Given a table vp with column timestamp type bigint, and a btree index on timestamp, why would Postgres ignore the index and run a seq scan on comparison of timestamp with a floating point value, when an index scan would produce identical results?

Integer comparison:

SELECT * FROM vp WHERE vp.timestamp > 1470752584 takes 48 ms:

 Index Scan using vp_ts_idx on vp  (cost=0.57..257.87 rows=2381 width=57) (actual time=0.014..38.669 rows=80323 loops=1)
   Index Cond: ("timestamp" > 1470752584)
 Total runtime: 48.322 ms

Numeric comparison:

SELECT * FROM vp WHERE vp.timestamp > 1470752584.1 takes 103 seconds because it ignores vp_ts_idx and performs a seq scan of the entire table:

  Seq Scan on vp  (cost=0.00..7378353.16 rows=95403915 width=57) (actual time=62625.420..103122.701 rows=98240 loops=1)
   Filter: (("timestamp")::numeric > 1470752584.1)
   Rows Removed by Filter: 285945491
 Total runtime: 103134.333 ms

Context: A query for recent vehicle positions compared timestamp with EXTRACT(EPOCH FROM NOW()) - %s, where %s was the desired number of seconds, without explicitly casting to a bigint. The workaround is to use CAST(EXTRACT(EPOCH FROM NOW()) - %s AS bigint).

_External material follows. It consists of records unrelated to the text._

Relaxed structures: Pd2Si

In Pd2Si, a fraction x of the Si atoms was replaced by Ge. Every composition used one cell of 9 atoms with 3 of these sites, and the atoms and the lattice relaxed.

Pd2Si (P-62m), relaxed in PBE (Quantum ESPRESSO):
{"group": "P-62m", "cell": {"a": 6.535, "c": 3.516}, "sites": [["Pd", "3f", 0, 0.606, 0], ["Pd", "3g", 0, 0.2647, 0.5], ["Si", "1a", 0, 0, 0], ["Si", "2d", "1/3", "2/3", 0.5]]}

Pd6Si2Ge (P-6), relaxed in PBE (Quantum ESPRESSO):
{"group": "P-6", "cell": {"a": 6.627, "c": 3.501}, "sites": [["Ge", "1e", "2/3", "1/3", 0], ["Pd", "3j", 0.2628, 0.0059, 0], ["Pd", "3k", 0.029, 0.6196, 0.5], ["Si", "1b", 0, 0, 0.5], ["Si", "1c", "1/3", "2/3", 0]]}

Pd2Ge (P-62m), relaxed in PBE (Quantum ESPRESSO):
{"group": "P-62m", "cell": {"a": 6.801, "c": 3.464}, "sites": [["Ge", "1b", 0, 0, 0.5], ["Ge", "2c", "1/3", "2/3", 0], ["Pd", "3f", 0, 0.2701, 0], ["Pd", "3g", 0, 0.6093, 0.5]]}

Why wouldn't the query planner doesn't do this automatically when the column type is bigint? Is this a bug, or am I not considering some edge case where this behavior would be useful?

Best Answer

The key is that you don't compare the same types. When comparing a bigint to a numeric, the easier way is to 'expand' the bigint with the decimal places being 0 (like 1 -> 1.0), while the other way around it would mean rounding/truncation. (In this specific case it is easy to see that the both lead to the same result, but what if the values are negative?)

So, what you get in your comparison, is a numeric to numeric comparison, which is not something a bigint index could serve.

It's worth a look which casts are possible and which is performed in these cases. For this, here are the two rows from pg_cast:

SELECT castsource::regtype, casttarget::regtype, castcontext 
  FROM pg_cast 
 WHERE castsource::regtype = 'bigint'::regtype
   AND casttarget::regtype = 'numeric'::regtype;

 castsource │ casttarget │ castcontext 
────────────┼────────────┼─────────────
 bigint     │ numeric    │ i

SELECT castsource::regtype, casttarget::regtype, castcontext
  FROM pg_cast
 WHERE castsource::regtype = 'numeric'::regtype
   AND casttarget::regtype = 'bigint'::regtype;

 castsource │ casttarget │ castcontext 
────────────┼────────────┼─────────────
 numeric    │ bigint     │ a

According to the linked documentation page, castcontext

Indicates what contexts the cast can be invoked in. e means only as an explicit cast (using CAST or :: syntax). a means implicitly in assignment to a target column, as well as explicitly. i means implicitly in expressions, as well as the other cases.

So this means that the numeric -> bigint direction is happening 'by itself' (i. e. you not calling one of the casting operators explicitly) only if you assign the former to the latter. In expressions like your comparison, this is not the case, so the parser will only consider the other way (marked with an i above). That means, you get a numeric to numeric comparison, unless you force it otherwise.

Notes:

  • psql is a command line client to PostgreSQL, it does not do any sort of these things itself (I've edited the title accordingly)
  • using keywords as column names (like timestamp) is never a good idea - you'll possibly get unexpected parsing errors here and there, unless you are careful enough to double-quote them everywhere
  • using the Unix epoch as a timestamp might be cumbersome. There is a rich functionality for 'real' timestamps in PostgreSQL - in most cases it is much easier to use it.